In the example below data from the first two top-level directories (MinIonRun1 and MinIonRun2) will be used for training using ecoli and yeast reference sequences. Evaluation of the trained models will be performed using the third and fourth top-level directories using the ecoli, yeast, and na12878_chr21 sequences.

DATA:
    'MinIonRun1':
        'REFERENCE': '/path/to/references.fasta'
        'MEDAKA_TRAIN_REGIONS': ['ecoli', 'yeast']
        'MEDAKA_EVAL_REGIONS': []
    'MinIonRun2':
        'REFERENCE': '/path/to/references.fasta'
        'MEDAKA_TRAIN_REGIONS': ['ecoli', 'yeast']
        'MEDAKA_EVAL_REGIONS': []
    'GridIonRun1':
        'REFERENCE': '/path/to/references.fasta'
        'MEDAKA_TRAIN_REGIONS': []
        'MEDAKA_EVAL_REGIONS': ['ecoli', 'yeast', 'na12878_chr21']
    'GridIonRun2':
        'REFERENCE': '/path/to/references.fasta'
        'MEDAKA_TRAIN_REGIONS': []
        'MEDAKA_EVAL_REGIONS': ['ecoli', 'yeast', 'na12878_chr21']
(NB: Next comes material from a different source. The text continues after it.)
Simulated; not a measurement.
{"formula": "NiV11O18", "space_group": "P1", "property": "orbital make-up of the electronic states", "method": {"name": "r²SCAN+U (U = 2.4 eV on Ni and 1 eV on V), with Löwdin's projections of the states", "program": "our DFT code", "known_error": "In our tests on eleven compounds of Cr to Ni, VASP's U, which acts on other orbitals than our DFT code's, gave the d states 1 to 9 points more of the valence edge, in one made the lowest empty state another band's, and moved the d states' centre up by up to 0.4 eV and the anion's p down by up to 0.6 in the five where those were compared, while another choice of orbitals often changes a share by 10 to 60% of itself."}, "notes": ["Our DFT code projects the states on free atoms' orbitals, made orthogonal by Löwdin's method, and our own script averages over energy, so counts and shares are approximate.", "A shell's centre is the mean energy of the middle 80% of its filled states, over all its element's atoms, and its marks are the means around their 10% and 90% points. Its count includes its share of the bonds, so a formally empty shell has one too.", "What a shell has below the lowest energy that is counted, as in the 2s bands of N, O and F, is left out, so its count can be short.", "Energies are from the Fermi level, and states are counted down to −12 eV. A shell may have gaps between its marks, so its centre is a mean and needn't be a level. Weight in a distant band can pull a mark far out, and the centre too.", "The U lowers the filled states of the shell that it acts on and raises the empty ones, so these figures depend on its size.", "Densities of states are of both spins, and are converged to about 5%, except beside narrow peaks and in dips. Those at the Fermi level are averaged over about 0.1 eV, so beside a steep edge they take in its tail.", "The rest of the states lies in shells that aren't named, such as most elements' outer s, or in no orbital, as between the atoms. Most metals' empty p shells aren't projected on, so their neighbours' counts and shares take in part of that weight.", "The remaining notes are on the crystal's structure and ground state.", "r²SCAN+U can choose the wrong magnetic order, or give one to a crystal that really has none."], "caution": "The crystal's structure or ground state is in some doubt; see the notes after the results.", "values": {"filled_shells": {"Ni 3d": {"electrons_per_atom": 8.2, "centre_eV": -4.05, "lower_mark_eV": -6.7, "upper_mark_eV": -2.4}, "V 3d": {"electrons_per_atom": 3.1, "centre_eV": -2.9, "lower_mark_eV": -6.5, "upper_mark_eV": -0.3}, "O 2p": {"electrons_per_atom": 5.0, "centre_eV": -4.89, "lower_mark_eV": -6.8, "upper_mark_eV": -2.9}}, "states_at_the_fermi_level_per_eV_per_atom": 0.23, "mean_states_per_eV_per_atom_in_ranges_from_the_fermi_level": {"−1.5 to 0 eV": 0.46, "−0.3 to 0 eV": 0.47, "0 to 0.3 eV": 0.11, "0 to 1.5 eV": 0.24}, "shares_at_the_fermi_level_percent": {"V 3d": 74, "O 2p": 23, "the rest": 2}, "states_at_the_fermi_level_per_eV_per_atom_of_its_element": {"Ni 3d": 0.034, "V 3d": 0.47, "O 2p": 0.089}}, "structure": {"cell": {"a": 5.457, "b": 7.411, "c": 8.701, "alpha": 113.05, "beta": 105.45, "gamma": 96.49}, "sites": [["Ni", "1a", 0.0083, -0.0025, -0.0008], ["V", "1a", 0.2623, 0.3632, 0.3283], ["V", "1a", 0.2654, 0.8672, 0.3309], ["V", "1a", 0.3354, 0.3331, 0.6662], ["V", "1a", 0.3383, 0.8335, 0.6662], ["V", "1a", 0.6031, 0.7034, -0.0008], ["V", "1a", 0.6037, 0.1933, 0.9966], ["V", "1a", 0.6659, 0.6621, 0.3297], ["V", "1a", 0.6652, 0.1638, 0.3324], ["V", "1a", 0.9332, 0.5351, 0.6672], ["V", "1a", 0.9343, 0.031, 0.6673], ["V", "1a", 1.0009, 0.4985, 0.9974], ["O", "1a", 0.0015, 0.3095, 0.1035], ["O", "1a", 0.031, 0.3288, 0.764], ["O", "1a", 0.0265, 0.329, 0.4626], ["O", "1a", 0.2343, 0.0313, 0.5621], ["O", "1a", 0.2425, 0.0379, 0.866], ["O", "1a", 0.268, 0.0646, 0.2384], ["O", "1a", 0.3416, 0.641, 0.7687], ["O", "1a", 0.3617, 0.6622, 0.1246], ["O", "1a", 0.3656, 0.6604, 0.4318], ["O", "1a", 0.5628, 0.3663, 0.535], ["O", "1a", 0.5692, 0.3661, 0.2256], ["O", "1a", 0.596, 0.3961, 0.8957], ["O", "1a", 0.6722, 0.9653, 0.4355], ["O", "1a", 0.687, 0.9952, 0.1043], ["O", "1a", 0.6958, 0.9999, 0.7906], ["O", "1a", 0.8983, 0.6937, 0.8935], ["O", "1a", 0.9023, 0.7024, 0.2049], ["O", "1a", 0.9289, 0.7244, 0.5622]], "relaxed_in": "r²SCAN+U (U = 2.4 eV on Ni and 1 eV on V)", "starting_structure": "a calculated one from the Materials Project"}, "ground_state": {"method": "r²SCAN+U", "program": "our DFT code", "energy_above_hull_meV_per_atom": 15, "magnetic_order": "ferrimagnetic", "kind_of_order_is_decided_in_this_method": false}, "notes_on_the_results": {"notes": ["Within 1.5 eV of the Fermi level the density of states, per eV and atom and averaged over about 0.1 eV, is highest (0.64) at −0.70 eV. It stays above half of that from −1.43 to −0.08 eV. Within 1.5 eV of the Fermi level it is lowest (0.020) at +0.35 eV.", "The remaining notes are on the crystal's structure and ground state.", "The lowest calculated mixture of competing phases rests on the fitted energy of Ni, with which that metal's compounds are usually off by 0.1 eV for each of its atoms, and seldom by over 0.3. Alloys and other metal-rich compounds of Ni are left out in r²SCAN+U, and one of them might lower the mixture.", "The magnetic order is undecided, since the lowest states are too close to rank with confidence.", "The gap depends on the order: in r²SCAN+U and on the same k-points, another state, with opposed spins and no net moment, has a gap of 0.26 eV.", "The electrons with a U may settle in several states, and this is the lowest that a search found in this cell.", "The crystal comes out as a metal with its U, which suits insulators: a U favours moments, and an order of charges or orbitals that would open a gap can be missed."]}, "run_times": {"this_property": ["Our DFT code, r²SCAN+U single point with density of states (30 atoms, 210 k-points, 1,170-point k-mesh for the density of states, spin-polarised): 15 min on 16 vCPUs (AMD EPYC)."]}}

Coverage depths specification

Read depths at which to create assemblies for training are specified by the DEPTH key of the katuali configuration. This list should span the range of depths at which the model is to be used.

DEPTHS:
    [25, 50, 75, 100, 125, 150, 175, 200]

For some datasets it my not be possible to create assemblies for all reference sequences at all depths. To avoid katuali exiting early when such trivial failures occur the --keep-going option can be used. This allows tasks to continue unaffected by the failure of unrelated tasks.

Creating training features

To create training data (“features”) for medaka, katuali must:

  • basecall data from all top-level directories (if .fast5 s are provided),

  • align all basecalls to the specified reference sequences,

  • create subsampled sets of basecalls over the desired regions and depths,

  • form draft assemblies from these read sets, and finally

  • create medaka training features data and labels.

There is a single medaka target to perform the above tasks:

katuali all_medaka_feat

Katuali uses the Snakemake --keep-going flag instructs to continue processing tasks when unrelated tasks fail.

Having run the all_medaka_feat target, two files will be produced for every valid combination of dataset (top-level folder), coverage depth, and reference sequence. For example the files:

4bf50792/guppy/align/senterica1/25X_prop/canu_gsz_4.8m/racon/medaka_train/medaka_train.hdf
4bf50792/guppy/align/senterica1/25X_prop/canu_gsz_4.8m/racon/medaka_train/medaka_train_rc.hdf

will be produced for a top-level folder named 4bf5079, a reference sequence senterica1 at coverage of 25-fold.

Training models

When the production of all the training data is complete, training can be commenced by running:

katuali all_medaka_train --keep-going

This step requires the the use of GPUs.

Note

Note that to tensorflow-gpu must be installed in your medaka environment for medaka training.

Coping with missing feature files

If input datasets have insufficient coverage-depth for some of the training regions, some training feature files will not be produced. In this case the config flag USE_ONLY_EXISTING_MEDAKA_FEAT can be set to true to allow katuali to train using only those features which exist already.

USE_ONLY_EXISTING_MEDAKA_FEAT: true

Note

Note that you need to first attempt to create all features with the medaka_train_feat rule with USE_ONLY_EXISTING_MEDAKA_FEAT set to false, and then run all_medaka_train with the flag set to true.

Refer to comments in the katuali configuration file for further details.